The Real Frontier of Chilean Wine
Here are a few wines that have called Chile home for well over one hundred years, but are brand new to many of us.
Look for Carignan from Maule Valley, particularly VIGNO Carignan – VIGNO is a social movement in Chile’s south as well as an effort to create Chile’s first distinct D.O. (Denominación de Origen).
“It’s lean and fresh but with great acidic structure that makes it an excellent BBQ wine”.
This grape has really found a home in southern Chile, particularly in Itata and Maule Valleys, where it has been grown for well over 100 years. It’s lean and fresh but with great acidic structure that makes it an excellent BBQ wine because that acid will cut through the fattiness of meat. Carignan was planted to give a boost and backbone to all the Pais (mission grape) wine that is made in the same valleys, but it wasn’t until relatively recently that Carignan started to come into its own. This change has been led by smaller producers.
Chilean ‘Bordeaux’ Blends
No rules, all the power of thinking outside the box! Don’t think of this as an all encompassing answer for red wine, but blends are really different in Chile. Chile has no laws governing blends, like in Bordeaux, or traditions, like in Tuscany, they just have the creativity and innovation of the winemaker. Chile’s wine heritage is connected to Bordeaux, but Chile is reinventing the Bordeaux blend. Carménère certainly helps this, as Bordeaux barely grows the grape anymore, but the inclusion of Syrah, higher percentages of Petit Verdot and Cabernet Franc mixed with Cabernet Sauvignon and Carménère are really fascinating to me. There is beauty in the versatility of going light, with more Syrah/Merlot or going big with more Petit Verdot and Mourvèdre.

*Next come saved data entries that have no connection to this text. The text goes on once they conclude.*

First-principles data

SnPbSSe (space group Pmm2, #25)
functional: PBE
lowest zone-center optical phonon frequency (negative if imaginary): 27.35 cm^-1

Al4Te2SeS (space group P3m1), -3% biaxial strain in the (0001) plane
functional: CHGNet 0.3.0+D3(BJ) (machine-learned potential)
remark: without LO-TO splitting
highest-frequency Γ mode without LO–TO splitting: 422 cm^-1

TiSn3Te8 (space group P-3m1)
functional: r2SCAN+rVV10
remark: doubtful: it includes the strain energy of another functional's geometry
formation energy from the elements: -0.3 eV per atom

In3AlAs4 (space group Cm), -1% uniaxial strain along [100]
functional: PBE
d$_{max}$ from In to its first coordination shell: 2.698 Å
strain averaged over the two transverse directions: 0.220 %

HgZnI$_4$ (space group P$\bar{4}$m2, #115), ε$_{biax}$ = -1.2% in the (001) plane
functional: PET-OMat-S+D3(BJ) (machine-learned potential)
remark: without LO-TO splitting
highest-frequency Γ mode without LO–TO splitting: 201 cm^-1

Co3Ni (space group Pm-3m)
functional: r2SCAN
remark: doubtful: it includes the strain energy of another functional's geometry
energy relative to the P2/m phase: -9.91 meV atom⁻¹

SnMg$_2$GeO$_6$ (space group R3, #146), +0.75% shear deformation between [0001] and [11$\bar{2}$0]
functional: PBE
⟨d$_{NN}$⟩: 1.976 Å
shortest bond length from O to its first coordination sphere: 1.897 Å
d$_{max}$ from O to its first coordination shell: 2.266 Å

NiAs-type MoN, uniaxial strain ε = -3% along [1$\bar{1}$00]
functional: PBE
volume: 10 Å3/atom
experiment: unstrained MoN (P63mc): volume 10.01 Å³/atom (diffraction)

In$_4$S$_5$Se (space group C2, #5), ε$_{biax}$ = +1.6% in the (010) plane
functional: SevenNet-0+D3(BJ) (machine-learned potential)
strain energy: 2.602 meV atom⁻¹
⟨σ$_∥$⟩ (tension positive): 1.109 GPa

RhNb (space group Pmma, #51), uniaxial strain ε = +1% along [010]
functional: r2SCAN
d$_{max}$ from Nb to its first coordination shell: 2.999 Å
strain averaged over the two transverse directions: -0.295 %

Cr$_2$MnO$_4$ (space group I4$_1$/amd, #141)
functional: PBE+U
lattice parameter a: 6.091 Å
length of lattice vector c: 8.546 Å

NiPd (space group P-3m1)
functional: PBE
remark: doubtful: it includes the strain energy of another functional's geometry
formation energy from the elements: 0.1 eV per atom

Typically seen as sweet Sherry from Spain, Pedro Ximenez (which sounds like a person, but is really a grape variety) long ago found its home in Chile’s north as a Pisco grape. Then, in the mid 2000’s, Italian born winemaker Giorgio Flessati thought –
“This would make a delicious and entirely one of a kind dry white wine.”
The naturally high sugars of P.X. are ideal for sweet Sherry and the distilled brandy Pisco, but when PX is planted at high elevations the sugar levels are lower and the grape maintains its acidity making it a perfect dry white wine. Think Pinot Grigio with much more interesting qualities. Dry P.X. is rare and it can be found nowhere else in Chile except the Elqui valley.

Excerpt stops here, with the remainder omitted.